In terms of performance, I found this quickly via Google as an example of what you might not want to do using gluUnProject, with a link to what might lead to a better alternative. I have absolutely no idea how applicable it is to the iPhone, as I'm still a newb with OpenGL ES. Ask me again in a month. ;-)
You need to have the opengl projection and modelview matrices. Multiply them to gain the modelview projection matrix. Invert this matrix to get a matrix that transforms clip space coordinates into world coordinates. Transform your touch point so it corresponds to clip coordinates: the center of the screen should be zero, while the edges should be +1/-1 for X and Y respectively.
construct two points, one at (0,0,0) and one at (touch_x,touch_y,-1) and transform both by the inverse modelview projection matrix.
Do the inverse of a perspective divide.
You should get two points describing a line from the center of the camera into "the far distance" (the farplane).

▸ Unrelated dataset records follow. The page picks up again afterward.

Formula	Symmetry	Case	Functional	Remark	Result
Ba2Ca3SnTe6(100) surface	#102	-	ML-r²SCAN+rVV10	-	specific surface energy 0.46 J m⁻²
Au3Zr deposited on Al2O3	-	-	ML-r2SCAN meta-GGA	a learned potential made the glass; this method failed a lab check	effective work function of the metal on the dielectric 4.31 eV
Sb3Mo deposited on HfO2	-	-	ML-r2SCAN meta-GGA	a learned potential made the glass; this method failed a lab check	effective work function of the metal on the dielectric 4.63 eV
a-Se-Sb-Ge (34 at.% Sb and 28 at.% Ge, balance Se)	-	-	ML-r²SCAN+rVV10	a learned potential made the glass	E_form -0.05 eV/atom
Co5Ho3O12	#230	-	ML-r2SCAN meta-GGA	-	electron effective mass 1.79 m_0
Nb	Im-3m	dilute P solute	ML-r2SCAN meta-GGA	-	solution energy E_sol (elemental solute reference) -1.41 eV
GaN covered by Nb0.8Tb0.2O2.3	-	-	ML-r²SCAN with hybrid band edges	a learned potential made the glass; this method failed a lab check; 4f levels left out	conduction-edge offset (barrier for electrons) 0.95 eV
CrO3	#14	-	ML-r²SCAN and r²SCAN+rVV10	-	static ε_r 7.0
amorphous silicon boron phosphorus lithium oxide (Si0.5B0.25P0.14Li0.11O1.78)	-	-	ML-r2SCAN meta-GGA	a learned potential made the glass	low-frequency dielectric constant 4.23
cubic TaN(100) on a cubic NaCl(100) substrate	-	-	ML-r²SCAN+rVV10 with HSE06 band edges	this method failed a lab check	electron injection barrier 1.22 eV
c-BN(001)–LaH2 interface	-	-	ML-r²SCAN with HSE06 band edges	this method failed a lab check	electron injection barrier 3.20 eV
C9H12N2O4	#160	-	ML-r2SCAN meta-GGA	without LO-TO splitting	highest-frequency Γ mode without LO–TO splitting 3283 cm^-1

Estimates, from a fitted model

# ML-estimated Debye temperature θ_D [K]; ML-estimated formation enthalpy [eV/atom]; ML-estimated highest phonon frequency [cm⁻¹]; ML-estimated thermal conductivity κ [W/(m K)]; ML-estimated average atomic volume [Å³ per atom]
Ba5In4Te4S6.85O0.15 = 180, -1.5, 390, 0.60, 31.4
MnPd2Te2 (P21/m) = 170, -0.45, 210, 5.6, 20.7
Gd<sub>2</sub>Ga<sub>17</sub> = 270, -0.31, 250, 18, 18.76
CuPd2Au = 250, -0.12, 200, 130, 14.56
SrCoSn<sub>3</sub> (I4mm, #107) = 220, -0.40, 220, 15, 24.1
Nb<sub>4.293</sub>V<sub>0.477</sub>Te<sub>4</sub> = 250, -0.46, 280, 2.1, 22.2
SiGePt = 300, -0.41, 370, 21, 16.44
V<sub>4</sub>W = 340, -0.04, 280, 38, 14.17
Ba0.3La0.7Rh2 = 200, -0.55, 230, 13, 19.21
Er4Si2Se3O7 (I41/amd) = 350, -3.1, 850, 2.6, 14.93
BaCuSn = 200, -0.45, 170, 5.3, 29.7
LuSbNi<sub>2</sub> (Fm-3m, #225) = 280, -0.66, 200, 17, 16.02
Sc<sub>2.25</sub>Yb<sub>0.75</sub>RhC<sub>4</sub> = 490, -0.61, 960, 8, 11.95
Rh<sub>1.0584</sub>Ir<sub>0.0216</sub>Ge = 330, -0.58, 280, 9, 14.79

Do picking based on simplified bounding boxes of your models. You should be able to find ray/box intersection algorithms aplenty on the web.
Another solution is to paint each of the models in a slightly different color into an offscreen buffer and reading the color at the touch point from there, telling you which brich was touched.

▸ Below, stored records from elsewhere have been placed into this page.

compound & space group & case & functional & remark & result \\
\hline
amorphous Al77La23 oxynitride with 59% N & - & - & ML-r2SCAN with HSE06's shift & a learned potential made the glass; this method failed a lab check & predicted optical band gap (Tauc) 3.90 eV \\
C₁₆H₁₆Cl₄O₆Se₂ & P1̄, triclinic & - & ML-r2SCAN+rVV10 & - & mh* 5.4 m_0 \\
Ba₃TiLu₂O₉ & P3m1, trigonal & - & ML-r2SCAN+U and HSE06 & - & static εr 28.1 \\
non-crystalline Te-As-Ga (24 at.% As and 9 at.% Ga, balance Te) & - & - & ML-r2SCAN+D3 & a learned potential made the glass & formation energy E_f 0.03 eV atom⁻¹ \\
Ge8Te7Se & R3m & Sb on Ge's site, in the growth that favours it most & ML-r2SCAN+rVV10 with HSE06 band edges & further charges may be stable & E_form (EF at midgap) 0.60 eV \\
Ag & Fm3̄m, cubic & dilute-limit Al incorporation & ML-DFT-r2SCAN & - & solution energy relative to the elemental solute -0.16 eV \\
Ba₄NbCu₇Si₂Ag(311̄) & P2/m, monoclinic & - & an ML model of the study of adsorption in HSE06+D4 (starting from r2SCAN's structures) & - & ΔE_ads(CO) at the HSE06-D4 level -2.02 eV \\
LaOs2 on AlSb(001) & - & - & ML-DFT-r2SCAN & - & interfacial energy -0.58 J m⁻² \\
BaSr₃BiSb₃P₄(110) & F4̄3m, cubic & - & ML-DFT-r2SCAN & - & work function Φ 3.63 eV \\
Hf₃Zr₂Ge₅O₂₀ & C2/m, monoclinic & - & ML-r2SCAN+U & - & predicted band-gap energy 4.58 eV \\
amorphous As64Y36 oxynitride with 28% N & - & - & an ML model of a learned potential & - & ρ 4.65 g/cm^3 \\
La₃Ag₄Zn₄ & Immm, orthorhombic & - & ML-DFT-r2SCAN & - & B0 67 GPa \\
BeP2 & C2/c & Pt on P's site & ML-DD-RSH-CAM & further charges may be stable & (0/-) level relative to the valence band maximum 1.12 eV \\
ScN & Fm3̄m, cubic & point defect Gaᵢ, under the most favorable growth conditions for the defect & ML-r2SCAN with HSE06 band edges & further charges may be stable & E_form (EF at midgap) 4.95 eV \\
solid solution of sulfur in copper at a temperature of 400 K & - & - & ML-DFT-r2SCAN & - & GB segregation free energy -1.04 eV \\
silicon(100) contacted by Hf₅Si₃, with interfacial Ti & - & - & ML-DFT-r2SCAN & - & interfacial energy 0.72 J m⁻² \\
SrLaGa3O7 & Cmm2 & Ti on Ga's site, in the growth that favours it most & ML-r2SCAN with HSE06 band edges & further charges may be stable & E_form (EF at midgap) -0.60 eV \\
KCa3H3I4 & Pm & - & ML-r2SCAN+rVV10 & - & predicted band-gap energy 3.98 eV \\
DyAgSnHg₃H₂ & Cm, monoclinic & - & ML-DFT-PBEsol & 4f levels left out & predicted band-gap energy 0.00 eV \\
YNiRh2Ga4 & R-3m & - & ML-DFT-PBEsol & - & room-temperature resistivity 23.8 μΩ·cm \\
Sr₃GaSb₃(001) & Cmce, orthorhombic & - & ML-r2SCAN+rVV10 & - & specific surface energy 0.51 J m⁻² \\
lutetium oxide (110) deposited on copper gallium sulfide (110), fit 3 & - & - & ML-r2SCAN+rVV10 with HSE06 band edges & - & valence-band offset (Lu₂O₃ minus CuGaS₂) -2.37 eV \\
Co₂Cu₃Pt₃Au₂(110) & P4̄m2, tetragonal & - & ML-DFT-r2SCAN & - & hydrogen adsorption energy calculated with the r²SCAN functional -0.47 eV \\
Rb₂Al₂Sb₃ & C2/m, monoclinic & - & ML-r2SCAN+rVV10 & - & B0 26.4 GPa \\
Ho₄TeSe₃ & P6̄, hexagonal & neutral point defect V_Ho, μ_Ho at the Ho-rich limit & ML-DFT-r2SCAN & - & defect formation energy 0.59 eV \\
amorphous Mg65Sb35 oxide & - & - & ML-DFT-r2SCAN & a learned potential made the glass & formation energy E_f -2.44 eV atom⁻¹ \\
β-Ba₂TiO₄ & - & point defect Cr_Ti & ML-DFT-HSE06 & further charges may be stable & (+/0) level relative to the valence band maximum 2.56 eV \\
Zn₆Se₅Te & C2/m, monoclinic & point defect S_Se & ML-DFT-HSE06 & further charges may be stable & (+/0) level relative to the valence band maximum 0.01 eV \\
Mg₈PtZn₂ & Cm, monoclinic & - & ML-DFT-r2SCAN & - & predicted band-gap energy 0.00 eV \\
Si39BC39As & P1 & - & ML-DFT-r2SCAN & - & ε_elec from r2SCAN 6.78 \\
Hg2SiTe4 & I-42m & (001) surface & ML-r2SCAN+rVV10 & - & specific surface energy 0.29 J m⁻² \\
CaCuZn4 & P-6m2 & - & ML-DFT-r2SCAN & - & predicted band-gap energy 0.00 eV \\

Here's source for a cursor I wrote for a little project using bullet physics:
float x=((float)mpos.x/screensize.x)*2.0f -1.0f;
float y=((float)mpos.y/screensize.y)*-2.0f +1.0f;
p2=renderer->camera.unProject(vec4(x,y,1.0f,1));
p2/=p2.w;
vec4 pos=activecam.GetView().col_t;
p1=pos+(((vec3)p2 - (vec3)pos) / 2048.0f * 0.1f);
p1.w=1.0f;
btCollisionWorld::ClosestRayResultCallback rayCallback(btVector3(p1.x,p1.y,p1.z),btVector3(p2.x,p2.y,p2.z));
game.dynamicsWorld->rayTest(btVector3(p1.x,p1.y,p1.z),btVector3(p2.x,p2.y,p2.z), rayCallback);
if (rayCallback.hasHit())
{
btRigidBody* body = btRigidBody::upcast(rayCallback.m_collisionObject);
if(body==game.worldBody)
{
renderer->setHighlight(0);
}
else if (body)
{
Entity* ent=(Entity*)body->getUserPointer();
if(ent)
{
renderer->setHighlight(dynamic_cast<ModelEntity*>(ent));
//cerr<<"hit ";
//cerr<<ent->getName()<<endl;
}
}
}
Imagine a line that extends from the viewer's eye
through the screen touch point into your 3D model space.
If that line intersects any of the cube's faces, then the user has touched the cube.

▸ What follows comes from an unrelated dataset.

Formula	Space group	Theory	Remark	Result
GaP$_{0.3125}$Sb$_{0.6875}$/Al$_{0.375}$Ga$_{0.625}$As$_{0.9375}$Sb$_{0.0625}$ heterojunction on InP(001)	-	ML-HSE06 + SOC	this method failed a lab check	VBM of GaSb$_{0.6875}$P$_{0.3125}$ relative to Al$_{0.375}$Ga$_{0.625}$As$_{0.9375}$Sb$_{0.0625}$ 0.4 eV
Fe6Ni3H2Pd	P63/mcm	ML-r²SCAN	-	predicted E$_{gap}$ 0.0 eV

Two solutions present themselves. Both of them should achieve the end goal, albeit by a different means: rather than answering "what world coordinate is under the mouse?", they answer the question "what object is rendered under the mouse?".
One is to draw a simplified version of your model to an off-screen buffer, rendering the center of each face using a distinct color (and adjusting the lighting so color is preserved identically). You can then detect those colors in the buffer (e.g. pixmap), and map mouse locations to them.
The other is to use OpenGL picking. There's a decent-looking tutorial here. The basic idea is to put OpenGL in select mode, restrict the viewport to a small (perhaps 3x3 or 5x5) window around the point of interest, and then render the scene (or a simplified version of it) using OpenGL "names" (integer identifiers) to identify the components making up each face. At the end of this process, OpenGL can give you a list of the names that were rendered in the selection viewport. Mapping these identifiers back to original objects will let you determine what object is under the mouse cursor.
Google for opengl screen to world (for example there’s a thread where somebody wants to do exactly what you are looking for on GameDev.net). There is a gluUnProject function that does precisely this, but it’s not available on iPhone, so that you have to port it (see this source from the Mesa project). Or maybe there’s already some publicly available source somewhere?